Villa d’Este, masterpiece of the Italian Garden, is included in the UNESCO world heritage list. With its impressive concentration of fountains, nymphs, grottoes, plays of water, and music, it constitutes a much-copied model for European gardens in the mannerist and baroque styles.
The splendid garden, a marvellous work fruit of Pirro Ligorio’s genius, spreads out from the posterior facade of the villa, considering today’s entrance of the palace, and consists of terraces and slopes, with a central axis and subsidiary cross-axes that connect the various slopes of the garden, using the typical architectonic model of the Roman cities. The original entrance was once placed, more evocatively, on the ancient Via del Colle, close to the church of Saint Peter, whose apse leans against a side of the garden, giving much more magnificence and suggestion to the complex.
The original design, in addition to the splendid landscape visible from several planes of the garden, to the fountains with their splendid water plays, to the luxuriant trees and several species of plants, made the garden of Villa d’Este one of the most beautiful and famous ones, and became a model for the future.

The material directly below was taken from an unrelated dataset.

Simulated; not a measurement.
{"film": "Mo", "face": "Mo(110)", "precursor": "MoO2I2", "co_reactants": ["N2H4"], "about": "A calculated cycle of thermal atomic layer deposition (ALD), in growth on one face of the film itself, so it says nothing of nucleation on another material. Its values are calculated, and use a measurement only where they say so. The precursor and the process may never have been tried, and volatility wasn't calculated. * marks an adsorbed species, (g) a gas and (s) a solid. Formulas show which atoms are joined, and no multiple bonds.", "caveat": "In rev-vdW-DF2's tests of this slab with Cl, CO and an adatom, a finer k-mesh than the energies' moved an energy of adsorption by up to 0.03 eV (1.5%), a wider cell (where the site was the same) by 0.02 eV (0.8%), and more held layers by 0.02 eV (0.9%), where the percentages are of those energies' mean size.", "series": ["Thermal ALD on Mo(110) with N2H4, in which the metal's precursor changes", "Thermal ALD on Mo(110) from MoO2I2, in which the co-reactant changes", "Thermal ALD from MoO2I2 and N2H4, in which the film or its face changes"], "conditions": "MoO2I2 at 10 Pa for 2 s, then N2H4 at 100 Pa for 10 s, each followed by 5 s in vacuum.", "method": {"slab": "The slab was cut from the crystal at rev-vdW-DF2's lattice (a = 3.149 Å), and is 6.7 Å thick, with its lowest 50% of atoms held.", "dft": "Plane-wave PAW DFT in our DFT code. Each adsorbed fragment and each step was calculated alone on a slab about 11 to 14 Å wide. Learned potentials proposed poses and paths, and rev-vdW-DF2 gave the structures and the adsorbates' harmonic vibrations. r²SCAN+rVV10, optB88-vdW and RPBE are single points on those. optB88-vdW is close kin to rev-vdW-DF2, so their agreement shows little. RPBE has no dispersion, and can leave a molecule unbound on those structures, which acts as a false barrier to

This was a long, very demanding job for Ligorio: he used the old walls of the city as a buttress for the embankment, and solved the problem of bringing a sufficient water supply by calculating the exact amount needed. The fountains he had projected needed a great quantity of water to work, and Ligorio built a system of pipes and a long gallery of approximately six hundred meters, under the city of Tivoli, that brought the water from the Aniene to a basin: its capacity was of 300 litres per second. All the fountains, then, were supplied without using any mechanical device, but only thanks to the natural pressure and the principle of communicating vessels. Today, the result is only partially visible, but numbers are amazing: a total of 35,000 square metres of garden, 250 jets, 60 water pools, 255 waterfalls, 100 basins, 50 fountains, 20 exedras and terraces, 300 floodgates, 30,000 plants with seasonal rotation, 150 age-old forest trees, 15,000 ornamental perennial plants and trees, 9,000 square metres of paths.
Hadrian's Villa is a large Roman villa built in Tivoli (approximately 20 kilometres from Rome) by the emperor Hadrian. Hadrian, who had received a strong education by his Hellenistic preceptors, from his earliest youth, had been struck by the oriental, classical culture of Greece.
This made him have an absolutist view of the role of emperor. This is the reason why, in order to part from people and subjects (as he meant it), he decided to erect this imposing construction, that still remains an important historical heritage and a proof of the Roman’s building skills.
Around the swimming pool there are the Roman copies of the statues of the Erectheum, turned towards the swimming pool instead of towards visitors, thus creating charming reflections on the water surface. In 1999, Hadrian's Villa was declared a UNESCO World Heritage Site.